The traditional use of the business card is reserved for two specific purposes. Cards are exchanged in the hopes we may do business someday, or we are actively doing business now.
My thinking here hedges along the lines of (and I am not the first to say this as it pertains to the social web) how Facebook can create an environment where relationship building and credibility are measured in "trust capital".The traditional business card can only go so far in establishing a promising connection.
As such in life, whether in online or offline professional circles (outside of family and friend connections), it's not who we know, but who we connect with, and who connects with us. Many of us have experienced this reality when using the professional networking site Linkedin for the last couple of years. I now predict Facebook will become more influential to business networking and relationship building than Linkedin is now. Not saying Linkedin isn't important, because it is, and is very useful, but Facebook adds platform dynamics, and communication components that Linkedin doesn't.
On the other spectrum, comparing Facebook to Twitter is becoming less interesting, because both services provide users unique, and exclusive benefits. To be blunt for a moment, Facebook is evolving so quickly and profoundly, it's starting to blow Twitter away. I mean, Twitter offers users great opportunities. Truly, it is a dynamic platform where influentials, media folk, and marketers can broadcast tweets in 140 characters or less, with messages that can be viewed and digested by millions of people. Literally Instantaneously. Follow away, or unfollow at anytime. We all are all well aware of the power of Twitter. Yet, I am realizing Twitter lacks business intimacy.
Meanwhile, over on Facebook, where the number of active users is approaching 500 million, more and more, I am seeing people I do business with, or want to do business with who maybe aren't on Twitter or not very active on Twitter, but use Facebook because it makes sense for their social networking and lifestyle preferences.
While several points came out of today's Facebook F8 conference, I am most excited about the expanded "like" feature that will begin to spread across the social web. This is a fascinating feature where users can "like" an article, fan page, or whatever it may be outside of Facebook, and the liked page shows up as a link in the users Facebook stream, connecting the larger web to our own internal online community.

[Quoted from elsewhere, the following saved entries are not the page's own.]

Computed values

optB88-vdW predicts that substitutional phosphorus on the selenium site (site 2 of 4) in WHf$_{3}$Se$_{8}$ [Pmm2, No. 25] (1 in 16) has a N(E) within ~0.4 eV of E$_{F}$ of 0.410 states/eV per atom.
SrAu4Ga (space group Cmcm); r²SCAN; cell volume per atom 20.7 Å^3/atom
CeGdO2S (space group P3m1); HSE; computed E_gap 2.73 eV
LaMgAuAl2 (space group Imm2); r²SCAN; Mg quadrupolar coupling constant CQ (absolute value) 4.55 MHz; highest Mg NQR frequency 1.24 MHz
Sr₂Zn₇In (space group P4̄m2, #115); r²SCAN; average net Bader charge per Sr atom 1.37 e; average net Bader charge per Zn atom -0.36 e; average net Bader charge per In atom -0.22 e
Ti₅TaNb₆ (space group Cmmm, #65); r²SCAN; ΔHf 0.07 eV atom⁻¹
Cs2GaAlSe4 (space group C2); r2SCAN+rVV10; EFG Vzz (Ga) -1.03 ×10²¹ V/m²; EFG asymmetry parameter η at the Ga site 0.01; Ga quadrupolar coupling constant CQ (absolute value) 4.27 MHz; highest Ga NQR frequency 2.14 MHz; EFG Vzz (Al) -0.22 ×10²¹ V/m²; EFG asymmetry parameter η at the Al site 0.02
NaPbLaBr₆ (space group P3̄1c, #163); r2SCAN shifted to the HSE06 gap+SOC; photon energy hν at the 1 per micron onset of direct absorption 3.87 eV; computed absorption onset relative to the band gap 0.37 eV; photon energy hν at the 10 per micron onset of direct absorption 4.06 eV; α at 589 nm (direct transitions only) 0.00 per μm; ideal solar cell efficiency for a 0.5 μm thick absorber with direct absorption only 0.1 %
Fe₃Si (space group P6₃/mmc, #194); r²SCAN; average Bader volume of Fe 10.8 Å³; average Bader volume of Si 13.5 Å³
K₃CaHAs₂O₈ (space group C2/m, #12); r²SCAN; effective hole mass parallel to b 2.0 m₀; hole effective mass mh* at 3° from [100] 4.5 m₀; hole effective mass mh* at 3° from the (001) normal 39 m₀
Rb₂SrF₄ (space group Pbca, #61); r²SCAN; ΔHf -3.41 eV atom⁻¹
LaHBrF (space group R3̄m, #166); r2SCAN+rVV10; occupation n_4p per Br atom 5.3; Br 4p-band center vs. VBM (occupied states) -1.21 eV; occupation n_2p per F atom 5.5; F 2p-band center vs. VBM (occupied states) -4.55 eV
Sm3Si2O6Cl5 (space group C2/m); r²SCAN; second-order elastic constant C11 130 GPa; second-order elastic constant C12 20.9 GPa; second-order elastic constant C13 49.4 GPa; second-order elastic constant C22 92.6 GPa; second-order elastic constant C23 5.3 GPa; second-order elastic constant C33 112 GPa
SrPtUO6 (space group P-31c); HSE; computed lowest direct bandgap 3.09 eV; computed band gap with SOC 2.87 eV; computed SOC-corrected minimum direct gap 2.87 eV
Bi₆VO₈(PO₄)₂ (space group C2, #5); r2SCAN+U; second-order elastic constant C46 -0.1 GPa
La₂Ag₂As₃ (space group C2/m, #12); r²SCAN; energy above the convex hull 54 meV atom⁻¹; E_coh 4.19 eV atom⁻¹; density ρ 7.00 g cm⁻³
Ru₂RhAl₃ (space group Cmmm, #65); r²SCAN; lightness in the CIE L*a*b* color space 65; CIE a* 2; CIE 1976 b* coordinate -6; CIELAB chroma C* 7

formula  symmetry  functional  result
NbRuGe  Pnma  r²SCAN  volume 15 Å³/atom
La2CrN4  Pnma  r²SCAN  density 6.28 g/cm³
Rh2Pd4Pt5  C2/m  r²SCAN  plasma frequency 4.80 eV; rms Fermi velocity 3.41 ×10⁵ m/s; resistivity times mean free path 8.89 ×10⁻¹⁶ Ω m²; lowest plasma frequency 4.41 eV; highest plasma frequency 4.99 eV; resistivity times mean free path along best axis 8.28 ×10⁻¹⁶ Ω m²
RbBaPuO4  I4mm  r²SCAN  energy above hull 0.0 meV/atom; cohesive energy 5.34 eV/atom; density 6.79 g/cm³; formation energy with spin-orbit coupling -2.896 eV/atom
Y4AgIn  P4/mmm  r²SCAN  volume 28 Å³/atom
SrPuCl4  C2/c  r²SCAN+rVV10  volume 27 Å³/atom
Ba2AgTaO6  Fm-3m  r²SCAN  magnetic moment 0.0 μB/atom
CsCl-type MgAu  -  r²SCAN  unscreened plasma energy of free electrons 9.00 eV; lowest plasmon 7.66 eV; plasmonic quality −ε1/ε2 at 633 nm 2.3; sunlight absorbed by an opaque piece 14 %; daylight through a 10 nm film 23 %; mean interband ε2 from 800 to 2500 nm 20
Sr2Pd4Ge3Sb  P-4m2  r²SCAN  resistivity times mean free path along worst axis 48.9 ×10⁻¹⁶ Ω m²
Ta3Mo2Pt  P4/mmm  r²SCAN  mean Bader basin volume (Ta) 14.8 Å³; mean Bader basin volume (Mo) 17.4 Å³; mean Bader basin volume (Pt) 20.9 Å³
full-Heusler Pd2HfIn  -  r²SCAN  shear modulus 38.4 GPa; Young's modulus 107 GPa; Poisson ratio 0.39; density 12 g/cm³; hydrostatic bulk modulus 160 GPa; universal anisotropy index 3.1
Hf2NbC3  Pnma  r²SCAN  states at Fermi level with spin-orbit coupling 0.24 per eV per atom; cohesive energy with spin-orbit coupling 7.82 eV/atom
Cu2MgSiTeSe3  Cm  r²SCAN with spin–orbit coupling  valence split off energy 0.20 eV; valence spin splitting 0.00 meV; valence spin splitting coefficient α 0.14 eV Å; conduction spin splitting 0.00 meV; conduction spin splitting coefficient α 0.20 eV Å
Ti3CO  C2/c  r²SCAN  elastic constant (C44) 90.7 GPa; elastic constant (C55) 115 GPa; elastic constant (C66) 92.9 GPa; elastic constant (C15) 4.1 GPa; elastic constant (C25) -11.7 GPa; elastic constant (C35) -8.9 GPa
Fe2Ge3  P-4c2  r²SCAN  formation energy 0.1 eV/atom
Ba2RhZnN  P4/mmm  r²SCAN+rVV10  interband ε2 (0.5 eV) 41; interband ε2 (0.75 eV) 23; interband ε2 (1 eV) 27; interband ε2 (1.25 eV) 19; interband ε2 (1.5 eV) 11; interband ε2 (2 eV) 10
Ni5Zn  Cmmm  r²SCAN  reflectance (450 nm) 62 %; reflectance (550 nm) 66 %; reflectance (633 nm) 69 %; reflectance (650 nm) 69 %
BaPt2InGa  P4/nmm  r²SCAN  plasma frequency 4.75 eV; rms Fermi velocity 6.28 ×10⁵ m/s; resistivity times mean free path 14.2 ×10⁻¹⁶ Ω m²; lowest plasma frequency 3.44 eV; highest plasma frequency 5.29 eV; resistivity times mean free path along best axis 11.2 ×10⁻¹⁶ Ω m²
ErMoC2  Pnma  r²SCAN  states at the Fermi level 0.35 per eV per atom
Ti6SnBi  Pm-3  r²SCAN  interband ε2 (0.5 eV) 39; interband ε2 (0.75 eV) 46; interband ε2 (1 eV) 37; interband ε2 (1.25 eV) 30; interband ε2 (1.5 eV) 27; interband ε2 (2 eV) 22
SrCaIrSi  R3m  r²SCAN+rVV10  field gradient Vzz (Sr) -3.97 ×10²¹ V/m²; field gradient's asymmetry (Sr) 0.00; quadrupole coupling size (Sr) 29.3 MHz; highest NQR line (Sr) 4.88 MHz; field gradient Vzz (Ca) -0.20 ×10²¹ V/m²; field gradient's asymmetry (Ca) 0.00
La8Ir3PTe4  R-3m  r²SCAN+rVV10  states at the Fermi level per eV per atom of its element (La 5d) 0.82; states at the Fermi level per eV per atom of its element (La 4f) 0.077; states at the Fermi level per eV per atom of its element (Ir 5d) 0.11; states at the Fermi level per eV per atom of its element (P 3p) 0.18; states at the Fermi level per eV per atom of its element (Te 5s) 0.010; states at the Fermi level per eV per atom of its element (Te 5p) 0.13
TlAcF4  I4_1/amd  r²SCAN  distance to the next valence band 0.00 eV
Ca2Mg2PuN4  C2/m  r²SCAN  mean Bader basin volume (Ca) 13.7 Å³; mean Bader basin volume (Mg) 5.8 Å³; mean Bader basin volume (Pu) 16.6 Å³; mean Bader basin volume (N) 20.2 Å³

DFT results

r2SCAN meta-GGA predicts that CuIr (P4/mmm) has a D(E) averaged from about 0.2 eV below to about 0.2 eV above EF of 1.488 states/eV per atom, a Hill-averaged shear modulus GH of 75.95 GPa, an isotropic Young's modulus in the Voigt–Reuss–Hill (VRH) scheme of 206.9 GPa, a c12 of 211.6 GPa, a c13 of 217.7 GPa and a c33 of 255.7 GPa.

r2SCAN meta-GGA gives LiIn (Pm-3m) an electron-phonon coupling strength λ of 0.716 and a mean free path le of conduction electrons at 300 K of 8.393 nm.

Calculated properties

Calculations on In8P6AsSb (Cm) with MACE-MPA-0 (machine-learned potential) yield a volume of 28 Å³/atom.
Simulation summary

Ba2La4Sb3O2 (space group I4/mmm), (101) facet, t_film = 4.8 Å | HSE06 | workfunction 2.6 eV
Rh2ZnGe (space group P4/mmm), (110) surface, 6.4 Å film | HSEsol | workfunction 4.7 eV
PbSnSe2 (space group Cmmm), (100) facet, t_film = 10.6 Å | LDA (remark: doubtful) | workfunction 4.6 eV
ZrNbGa (space group P4/nmm), (100) surface, 7.6 Å film | PBEsol | workfunction 3.8 eV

I just tested this like feature out with a Slate article Introducting Facebook Social Plugins and really "liked" the result. Simple, but profound, and even a bit revolutionary.
So how will this new "like" feature generate business revenue? It's in the fan pages, and information sharing, which again is nothing new, but the way Facebook is evolving, makes this environment so much more relevant for creating trust capital and branding. ROI is still a questionable metric for most social web users, but this trust capital can go a long way in building and maintaining great, long term business relationships.
Anyone can hand out a business card at anytime. Maybe that card will be utilized, filed in a Rolodex, or tossed in the garbage. But in the world of business, accept a Facebook (and Linkedin, to be fair) friend request from a current customer, or future customer, and you've just opened up the door to strengthen your bridge to increased business opportunity. Of course, how one markets themselves on Facebook is important. Within one's Facebook profile or fan page exists the opportunity to view into a window of what a person or business is all about, and how it can bring value to your organization.
Today was a very good day for Facebook, but really, a great day for the social web, pointing the way to how anyone can grow and enhance their online presence. I'm thrilled.
And since this post represents the first time I've spoken in social media speak, I think I might have just jumped the shark. But oh well.